* [READING TEXT]:
Communications Supply Holdings, Inc. (Holdings) was incorporated in Delaware in 2004
for the purpose of acquiring and holding ownership of CSC. Effective May 4, 2004, CSC became a
wholly owned subsidiary of Holdings via a merger transaction.
Holdings, on a consolidated basis with CSC, Calvert Wire & Cable Corporation and Liberty
Wire and Cable, Inc. both acquired in 2006 (see Note 4) are collectively referred to herein as the
Company.
2. SUMMARY OF SIGNIFICANT ACCOUNTING POLICIES
Basis of Presentation
The consolidated financial statements of the Company include the accounts of Holdings and
its wholly owned operating subsidiaries. All significant intercompany balances and transactions
have been eliminated in consolidation. Certain reclassifications have been made in the prior years
financial statements to conform to the current year presentation.
The Company traditionally operates on a 52- to 53-week fiscal year ending on the last
Friday in December.

* [PROBLEM SET]:
- a) According to the text on Communications Supply Holdings, on which day does the Company's fiscal year traditionally end?
- b) List every business that the text on Communications Supply Holdings names as part of what it collectively calls the Company.

* [SOURCE MATERIAL]:
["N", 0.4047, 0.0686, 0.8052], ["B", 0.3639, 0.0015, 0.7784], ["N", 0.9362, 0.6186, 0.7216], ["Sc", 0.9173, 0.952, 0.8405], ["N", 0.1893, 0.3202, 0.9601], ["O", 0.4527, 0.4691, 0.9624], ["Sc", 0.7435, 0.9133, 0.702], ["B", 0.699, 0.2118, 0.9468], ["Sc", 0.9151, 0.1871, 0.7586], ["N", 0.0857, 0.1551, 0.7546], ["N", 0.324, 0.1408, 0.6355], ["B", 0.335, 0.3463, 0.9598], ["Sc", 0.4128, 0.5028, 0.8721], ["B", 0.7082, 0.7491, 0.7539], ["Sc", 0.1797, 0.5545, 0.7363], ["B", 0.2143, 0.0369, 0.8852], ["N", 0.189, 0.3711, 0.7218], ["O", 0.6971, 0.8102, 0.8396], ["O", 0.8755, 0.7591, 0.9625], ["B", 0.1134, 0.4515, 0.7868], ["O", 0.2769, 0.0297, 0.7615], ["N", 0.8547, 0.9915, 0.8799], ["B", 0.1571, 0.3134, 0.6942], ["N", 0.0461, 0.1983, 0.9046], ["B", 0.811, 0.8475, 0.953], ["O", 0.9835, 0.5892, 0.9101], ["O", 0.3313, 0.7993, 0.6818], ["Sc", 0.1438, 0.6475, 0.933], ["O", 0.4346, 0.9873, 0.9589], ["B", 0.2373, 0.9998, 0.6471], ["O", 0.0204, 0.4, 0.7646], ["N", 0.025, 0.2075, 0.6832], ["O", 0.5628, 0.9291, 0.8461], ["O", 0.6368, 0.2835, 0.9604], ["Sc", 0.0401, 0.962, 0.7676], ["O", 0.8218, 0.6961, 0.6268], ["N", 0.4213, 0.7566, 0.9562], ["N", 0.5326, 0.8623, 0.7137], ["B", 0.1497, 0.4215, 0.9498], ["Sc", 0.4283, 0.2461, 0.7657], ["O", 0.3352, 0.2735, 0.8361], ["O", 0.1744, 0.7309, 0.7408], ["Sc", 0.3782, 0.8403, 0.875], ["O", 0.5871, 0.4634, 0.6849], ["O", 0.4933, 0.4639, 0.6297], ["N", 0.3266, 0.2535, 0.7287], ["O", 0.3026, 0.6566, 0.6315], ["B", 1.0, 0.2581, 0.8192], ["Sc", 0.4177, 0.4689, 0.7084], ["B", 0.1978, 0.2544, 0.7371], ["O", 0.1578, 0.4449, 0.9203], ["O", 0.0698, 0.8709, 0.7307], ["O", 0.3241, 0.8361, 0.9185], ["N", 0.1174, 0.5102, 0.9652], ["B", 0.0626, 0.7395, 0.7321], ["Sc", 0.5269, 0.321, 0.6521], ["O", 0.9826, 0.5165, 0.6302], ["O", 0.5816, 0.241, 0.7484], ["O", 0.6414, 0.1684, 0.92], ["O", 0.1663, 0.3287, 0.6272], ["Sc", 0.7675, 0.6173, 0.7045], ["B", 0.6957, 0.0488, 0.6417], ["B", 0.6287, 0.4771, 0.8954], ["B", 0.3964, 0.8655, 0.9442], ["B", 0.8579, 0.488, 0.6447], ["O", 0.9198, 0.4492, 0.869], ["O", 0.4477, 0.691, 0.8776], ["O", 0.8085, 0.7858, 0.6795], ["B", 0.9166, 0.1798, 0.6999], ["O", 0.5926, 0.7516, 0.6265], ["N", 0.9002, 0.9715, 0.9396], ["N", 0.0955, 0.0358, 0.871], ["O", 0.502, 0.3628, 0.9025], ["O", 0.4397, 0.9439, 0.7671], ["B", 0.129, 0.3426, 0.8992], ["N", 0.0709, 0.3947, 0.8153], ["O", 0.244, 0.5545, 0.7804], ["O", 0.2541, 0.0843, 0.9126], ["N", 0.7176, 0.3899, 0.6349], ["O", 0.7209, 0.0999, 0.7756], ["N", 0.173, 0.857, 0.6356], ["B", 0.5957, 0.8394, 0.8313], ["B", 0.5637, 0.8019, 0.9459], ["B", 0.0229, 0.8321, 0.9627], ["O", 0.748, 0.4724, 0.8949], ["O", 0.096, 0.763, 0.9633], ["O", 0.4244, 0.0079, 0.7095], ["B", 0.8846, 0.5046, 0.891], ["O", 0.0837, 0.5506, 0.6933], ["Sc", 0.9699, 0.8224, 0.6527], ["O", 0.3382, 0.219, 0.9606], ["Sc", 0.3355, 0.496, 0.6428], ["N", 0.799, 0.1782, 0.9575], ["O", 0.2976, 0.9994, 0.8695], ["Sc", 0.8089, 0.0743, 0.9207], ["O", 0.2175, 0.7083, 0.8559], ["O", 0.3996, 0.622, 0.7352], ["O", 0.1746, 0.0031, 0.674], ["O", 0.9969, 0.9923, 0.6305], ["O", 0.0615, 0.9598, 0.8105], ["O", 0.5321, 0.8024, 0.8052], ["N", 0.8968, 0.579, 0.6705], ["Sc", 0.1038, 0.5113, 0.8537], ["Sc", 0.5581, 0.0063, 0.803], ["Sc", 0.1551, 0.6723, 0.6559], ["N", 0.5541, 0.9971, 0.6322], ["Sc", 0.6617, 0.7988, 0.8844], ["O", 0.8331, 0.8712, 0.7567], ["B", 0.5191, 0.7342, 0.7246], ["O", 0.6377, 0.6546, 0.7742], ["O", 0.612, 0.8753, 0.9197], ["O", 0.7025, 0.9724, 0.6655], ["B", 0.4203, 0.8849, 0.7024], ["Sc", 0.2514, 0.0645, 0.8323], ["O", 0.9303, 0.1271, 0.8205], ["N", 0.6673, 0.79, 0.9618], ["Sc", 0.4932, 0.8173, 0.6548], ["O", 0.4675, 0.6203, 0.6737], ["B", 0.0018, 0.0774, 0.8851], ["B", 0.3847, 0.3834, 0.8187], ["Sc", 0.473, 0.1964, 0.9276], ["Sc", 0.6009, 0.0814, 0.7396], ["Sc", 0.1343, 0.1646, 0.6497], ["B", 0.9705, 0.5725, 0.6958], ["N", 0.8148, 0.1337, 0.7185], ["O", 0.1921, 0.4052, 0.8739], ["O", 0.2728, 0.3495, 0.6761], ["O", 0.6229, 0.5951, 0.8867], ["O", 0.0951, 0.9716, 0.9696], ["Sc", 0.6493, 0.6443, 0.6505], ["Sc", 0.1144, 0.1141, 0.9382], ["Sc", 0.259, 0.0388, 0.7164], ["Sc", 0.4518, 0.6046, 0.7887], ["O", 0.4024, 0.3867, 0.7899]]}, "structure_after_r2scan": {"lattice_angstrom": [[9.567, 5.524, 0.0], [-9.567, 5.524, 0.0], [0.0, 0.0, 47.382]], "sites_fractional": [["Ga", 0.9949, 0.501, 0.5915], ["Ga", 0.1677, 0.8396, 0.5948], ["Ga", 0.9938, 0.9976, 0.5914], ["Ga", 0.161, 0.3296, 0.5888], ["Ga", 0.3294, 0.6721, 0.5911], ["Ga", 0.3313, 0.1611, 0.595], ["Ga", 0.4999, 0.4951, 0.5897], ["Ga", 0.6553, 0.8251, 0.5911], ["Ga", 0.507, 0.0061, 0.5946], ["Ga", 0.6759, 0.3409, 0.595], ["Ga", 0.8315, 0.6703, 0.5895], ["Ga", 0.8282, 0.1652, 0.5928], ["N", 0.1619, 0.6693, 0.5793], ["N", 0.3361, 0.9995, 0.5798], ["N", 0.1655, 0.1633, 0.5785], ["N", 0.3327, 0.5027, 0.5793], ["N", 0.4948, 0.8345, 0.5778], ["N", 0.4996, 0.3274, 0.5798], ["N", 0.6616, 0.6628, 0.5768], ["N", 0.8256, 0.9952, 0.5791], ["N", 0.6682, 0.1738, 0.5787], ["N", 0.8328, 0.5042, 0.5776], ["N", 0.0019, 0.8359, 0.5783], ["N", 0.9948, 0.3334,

* [TASK RESULTS]:
- a) The last Friday in December.

- b)
- Communications Supply Holdings, Inc. (Holdings)
- CSC
- Calvert Wire & Cable Corporation
- Liberty Wire and Cable, Inc.